Of course, once alerted to the under-the-radar sales plan, library users asked to be represented at last night's exec meeting.

Having received a flood of requests at the weekend to speak about the premature plans to sell the properties, it was decided ONE AND A HALF HOURS before the meeting to withdraw the proposals at this meeting.

Had this not this not happened, Brent is likely to have started the £50,000 marketing campaign for Preston and Tokyngton.

So thank you so much for making your voices heard, on behalf of the thousands of people who signed our petition, and on behalf of the thousands of Preston Library users who can't or won't, for whatever reason.

Samantha Warrington

Monday 18 July 2011

Brent's 4 Year Budget Strategy Agreed in 30 seconds

Councillor Butt summed up the 2012/13 to 2015/16 budget strategy up in one sentence, no one wanted to speak on it, and it was approved - all within 30 seconds. The budget envisages cumulative 'savings' of £67.5m by 2016. That works out as over £2m per second!
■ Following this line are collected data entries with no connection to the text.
ML estimates for known or invented materials:

When TmCuPb (Pmm2) is calculated with ML-r2SCAN meta-GGA, the ħω_p is 2.2 eV. We ran ML-r2SCAN meta-GGA on HfAgGa (P-6m2) and found that its ħω_p is 3.4 eV. We ran ML-r2SCAN meta-GGA on the Mg-Pd-Al compound Mg5Pd6Al (Immm, no. 71) and found that its ħω_p is 6.8 eV. When the Ca-Y-Zn compound CaYZn10 (Pmmm, no. 47) is calculated with ML-r2SCAN meta-GGA, the ħω_p is 5.2 eV. When RhIr2Sn4 (C2/m) is calculated with ML-r2SCAN meta-GGA, the ħω_p is 4.5 eV. We ran ML-r2SCAN meta-GGA on ZrAuPb (P63/mmc) and found that its ħω_p is 2.9 eV. We ran ML-r2SCAN meta-GGA on the U-Cr-Al compound UCrAl (Amm2, no. 38) and found that its ħω_p is 1.7 eV. We ran ML-r2SCAN meta-GGA on the Y-Ni-Ga compound Y3NiGa5 (P-4, no. 81) and found that its ħω_p is 2.5 eV. We ran ML-r2SCAN meta-GGA on the La-Ga-Ir-Sn compound La2GaIr4Sn3 (P-4m2, no. 115) and found that its ħω_p is 3.5 eV. When Sr2Co2CP2 (C2/m, no. 12) is calculated with ML-r2SCAN meta-GGA, the ħω_p is 2.7 eV. We ran ML-r2SCAN meta-GGA on LaMn2Co2Si6Ru (P21/m, no. 11) and found that its ħω_p is 2.1 eV. When the Zr-Ta-Fe compound Zr3TaFe4 (P4/mmm, no. 123) is calculated with ML-r2SCAN meta-GGA, the ħω_p is 3.7 eV.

| crystal | symmetry | method | transverse sound speed [km/s] |
|---|---|---|---|
| hexagonal Au3Se4 | P6_3/m | ML-r²SCAN | 1.053 |
| tetragonal BaLi9YCu24Au2 | P4mm | ML-r²SCAN | 2.02 |
| tetragonal lead chlorofluoride | P4/nmm | ML-r2SCAN+rVV10 | 1.72 |
| orthorhombic YIr2Pd3 | Cmmm | ML-r²SCAN | 2.52 |
| tetragonal Sc2InGa2 | P4/mbm | ML-r²SCAN | 3.09 |
| orthorhombic NNi5 | Cmmm | ML-r²SCAN | 2.98 |
| cubic TiCoMo2 | Fm-3m | ML-r²SCAN | 3.11 |
| tetragonal Ca6Sc2Ga16Cu4Ir3Ru | P4/mmm | ML-r²SCAN | 2.61 |
| tetragonal Ta5RhPt4 | P4/mmm | ML-r²SCAN | 2.54 |
| orthorhombic Cs2Pd3Se4 | Pbcn | ML-r2SCAN+rVV10 | 1.37 |
| hexagonal LaNb9Fe3Ir3O8 | P-6m2 | ML-r²SCAN | 3.10 |
| orthorhombic Sc3Ag4Ge4 | Immm | ML-r²SCAN | 2.57 |
| tetragonal Y2Mn3FeSi4 | P-4m2 | ML-r²SCAN | 3.85 |
| MgNiGeO4 | P4122 | ML-r2SCAN+U | 4.29 |
| Ba4ZrIr3O12 | R-3m | ML-r²SCAN | 2.43 |
| tetragonal ordered AlSb0.5As0.5 | P-4m2 | ML-r2SCAN+rVV10 | 3.01 |
| orthorhombic Ba2Pt2Au | Immm | ML-r²SCAN | 1.43 |
| Ba5AlBi2O11 | Pnma | ML-r²SCAN | 2.54 |
| triclinic Mg2TcB6Mo8N14 | P1 | ML-r²SCAN | 5.03 |
| tetragonal LaCo2Sb2 | I4/mmm | ML-r²SCAN | 2.52 |
| LiBaF3 | Pm-3m | ML-r²SCAN | 3.04 |
| monoclinic Nb5Ni2 | C2/m | ML-r²SCAN | 2.47 |
| cubic Zn3S2Br2 | I2_13 | ML-r2SCAN+rVV10 | 1.82 |
| orthorhombic Zr2CuSi4 | Cmcm | ML-r²SCAN | 4.30 |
| crystal | symmetry | system | functional | remark | result |
|---|---|---|---|---|---|
| Sr3Se2S | P-3m1, no. 164 | - | ML-r2SCAN and r2SCAN+rVV10 | - | optical dielectric constant 4.6 |
| Rb3Sr6Bi2Au3I12 | P21/m, no. 11 | - | ML-r2SCAN+rVV10 | - | effective mass of a hole (m*_h) 0.8 mₑ |
| a-Al0.5Sc0.5O0.91N0.39 gate dielectric on ML WSe2 | - | - | ML-r2SCAN with hybrid band edges | a learned potential made the glass; this method failed a lab check | electron tunneling barrier 1.7 eV |
| Al2Te2S | P41 | - | ML-HSE06 | - | predicted band-gap energy 2.9 eV |
| LiRhP2O7 | P21, no. 4 | (10-1) surface, from the bulk band edges | ML-HSE06 | - | ionisation energy 7.9 eV |
| amorphous SiO2/HfO2 interface modified by an oxide layer of 50 at.% Ho and 50 at.% Lu on a cation basis | - | - | ML-r2SCAN | a learned potential made the glass; this method failed a lab check; the HfO2 is largely crystalline | ΔV_th -0.29 V |
| NbVMn2 | P4/mmm, no. 123 | - | ML-r2SCAN | - | ΔE_f -0.1 eV/atom |
| K4Sc3AlO8 | Pna21, no. 33 | - | ML-HSE06 | - | ΔE_f -2.7 eV/atom |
# ML estimates for possibly hypothetical materials (not calculations)

barium yttrium fluoride BaY₃F₁₁ (Pmma) | ML-DFT (r2SCAN) (remark: without LO-TO splitting) | highest zone-center phonon frequency: 484 cm-1
Sc₂Pt/AlSb(001) metal-semiconductor junction | ML-DFT (r2SCAN) | interface energy: 0.13 J/m²
Ba(110)/SnO₂(101) | ML-r2SCAN+rVV10 (remark: this method failed a lab check) | work of separation: 2.94 J/m²
SbAsSeS₂ (P2₁), Br-for-S substitution | ML-hybrid DFT (HSE06) (remark: further charges may be stable) | transition level above valence band (+1/0): 1.30 eV
LiNiAl2 (Fm-3m) | ML-DFT (r2SCAN) (remark: without LO-TO splitting) | highest zone-center phonon frequency: 453 cm-1
HfSi on InGaP2(110) | ML-DFT (r2SCAN) | interface energy: 0.69 J/m²
cesium chloroplatinate (Fm3̄m), at 300 K | ML-r2SCAN+rVV10 | isotopically pure lattice thermal conductivity: 1.04 W/(m K)
niobium magnesium carbide Nb₂Mg₂C (P3̄m1), (0001) surface plane | ML-DFT (r2SCAN) | adsorption energy of H by r2SCAN: -0.29 eV
Ca₁₀Sn₃Ge₂As₆P₄ (P2₁/c), (001) surface plane, from the bulk band edges | ML-r2SCAN+rVV10 | ionization energy: 3.97 eV
NbSi₄N₇ (F4̄3m), (110) surface plane | ML-DFT (r2SCAN) | ionization energy: 6.07 eV
CaRh2Se4 (Fd-3m), Se vacancy | ML-hybrid DFT (HSE06) (remark: further charges may be stable) | transition level above valence band (+1/0): 0.66 eV
Sc10Bi3Te3 (P-62m), neutral Sc vacancy, Sc-rich | ML-DFT (r2SCAN) | formation energy: 0.29 eV
tin (Fd3̄m) | ML-r2SCAN, quasi-harmonic to first order | mean linear thermal expansion at 300 K by r2SCAN: 6.0 10⁻⁶/K
Fr4Sc4NbP7S28 (P1) | ML-HSEsol | formation energy: -1.02 eV/atom
I-copper tungsten selenide, at 300 K | ML-DFT (r2SCAN) | isotopically pure lattice thermal conductivity: 4.5 W/(m K)
cesium titanium sulfide Cs₂Ti₂S₉ (R3) | ML-r2SCAN+rVV10 | mean lattice thermal conductivity with one isotope of each element at 300 K by the Boltzmann equation in r2SCAN: 0.87 W/(m K)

There was a much longer discussion over the Festivals and Events issue. Cllr Ann John said she had been in talks with the Hindu council who no longer wanted to speak. She claimed that the policy had to change because of new Equality legislation which meant that the events funded had to be inclusive and this ruled out financing religious festivals. Cllr Paul Lorber challenged this saying that Festivals such as Eid had always been open to people of all backgrounds and were designed to aid understanding and improve relations amongst Brent's diverse communities. He queried the funding of fireworks night in the context of the gunpowder plot, oppression of Catholics and the events celebration of a protestant victory. Cllr Ann John said that this festival would continue to be funded on health and safety grounds, not religious, because it prevented people being injured by providing an alternative to setting off fireworks in back gardens.

Cllr John  insisted that this year's festivals including Eid, Navaratri,Christmas lights and St Patrick's Day would still take place but the new policy would be implemented next financial year. There was no time however to properly organise Respect and Countryside Day.  Cllr Powney said that new equality legislation had drastically changed what the council could fund. The council was not stopping the festival, just stopping funding them..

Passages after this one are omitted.